The free EPA CUPSS program (www.epa.gov/cupss) affords systems a one-stop shop to document inventory attributes, critical maintenance tasks, revenue/expense finances, mission statements, level of services, system service details along with history and report outputs for analysis.  Supported nationwide, it can become the common, simple routine for all systems to report in standard format.  This standard reporting can lead to building local and regional expertise in a “utility-helping-utility” network, generate detailed grass-roots funding gaps and impress our congressional leaders of their constituents’ needs.

Commonly, operators/superintendents have an ease using CUPSS’ import template; an Excel spreadsheet.  The user can easily copy/paste data from existing records and GIS tables. Conversely, the unique CUPSS output data can join by digitally-indexing to existing record columns and GIS tables. This flexibility allows data capture and enhancement without being repetitive. Technical assistance can be smoothly facilitated by the email exchange of the spreadsheet(s) and phone discussions prior to a site visit for report-output analysis.

Upon completion of the inventory component of the software, CUPSS generates a repair/replacement (R&R) cost schedule.  Here costs for items can be grouped by decade or by logical project task(s).  This report is perhaps the most important and critical step in reaching effective utility management.  This report allows for initial priority and emphasis of improvements along with the cost of those upgrades or maintenance activities.  This R&R cost schedule allows this critical information to be shared in a concise and organized manner with decision makers overseeing the system.

Another aspect of this program and process is that attention may be given to the maintenance budget within CUPSS. By documenting schedule and non-scheduled maintenance costs of critical equipment, a system can understand the funds needed to extend useful life expectancies.  This can reduce budget impacts of capital needed for replacement budgets.

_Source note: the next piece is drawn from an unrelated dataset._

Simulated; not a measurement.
{"formula": "LiCdSBr", "space_group": "P3m1", "property": "effective masses", "method": {"name": "r²SCAN+rVV10 without spin–orbit coupling or phonons, as the bare bands' conductivity masses, averaged over each edge's carriers at 300 K", "program": "The DFT code and BoltzTraP2 26.3.1", "known_error": "In our tests against HSE06 with spin–orbit coupling, r²SCAN's mean masses were 8% off for the electrons of 12 semiconductors and 13% off for the holes of nine, which were mostly too light."}, "notes": ["A carrier's mass is the harmonic mean over directions.", "The distance to the next band is the least at one k-point, among the states within 0.1 eV of the edge.", "Spin–orbit coupling splits a degenerate valence top, and can make the holes' density-of-states mass lighter.", "The remaining notes are on the crystal's structure and ground state.", "The gap in r²SCAN+rVV10 is typically 20 to 30% too narrow, by our tests."], "structure": {"cell": {"a": 4.164, "c": 6.669}, "sites": [["Li", "1a", 0, 0, 0], ["Cd", "1b", "1/3", "2/3", 0.4567], ["S", "1a", 0, 0, 0.3583], ["Br", "1b", "1/3", "2/3", 0.8738]], "relaxed_in": "r²SCAN+rVV10", "starting_structure": "a calculated one from the Alexandria database"}, "values": {"electron_mass_mₑ": 0.24, "electron_masses_by_direction_mₑ": {"in the ab plane": 0.2, "along c": 0.36}, "electron_density_of_states_mass_mₑ": 0.24, "effective_density_of_conduction_states_at_300_K_per_cm3": 2.9e+18, "conduction_bottom_at": "Γ", "distance_to_the_next_conduction_band_eV": 2.76, "hole_mass_mₑ": 0.9, "hole_masses_by_direction_mₑ": {"in the ab plane": 0.61, "along c": 16}, "hole_density_of_states_mass_mₑ": 2.4, "effective_density_of_valence_states_at_300_K_per_cm3": 9.3e+19, "valence_top_at": "Γ", "distance_to_the_next_valence_band_eV": 0.0}, "ground_state": {"method": "r²SCAN+rVV10", "program": "dft", "energy_above_hull_meV_per_atom": 54, "magnetic_order": "none"}, "notes_on_the_results": {"notes": ["Two bands meet at the valence top, to within 5 meV."]}, "run_times": {"this_property": ["r²SCAN+rVV10 single point with band energies, 6 runs (4 atoms, 144 k-points): from 5 s (bands at 72 k-points) to 16 s (bands at 320 k-points) on 4 vCPUs, summing to 57 s.", "BoltzTraP2, band interpolation and Boltzmann transport (4 atoms, 3 bands, 395 irreducible k-points): 28 s on 4 vCPUs (AMD EPYC).", "Together these used 5.7 vCPU-minutes."]}}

With or without the use of CUPPS it is important to note that systems must provide proper managerial and technical expertise to insure public health.  True sustainability can be approached with the inclusion of an operations and maintenance budget. The creation of and funding in four major reserve accounts is paramount:

  1. Debt Service: 100% funded
  2. Emergency O&M: capped at ~25% of your operations budget
  3. Short-term Assets: All assets <15 year lifespan should be expensed
  4. Long-term Assets: Capital budget schedule and x% of value should be set aside annually

It is the long-term Asset reserve that is financially critical.  As governmental subsidies decline, it is increasingly becoming apparent that utilities must develop a holistic business plan approach which focuses on asset management in order to operate the system in a sustainable manner.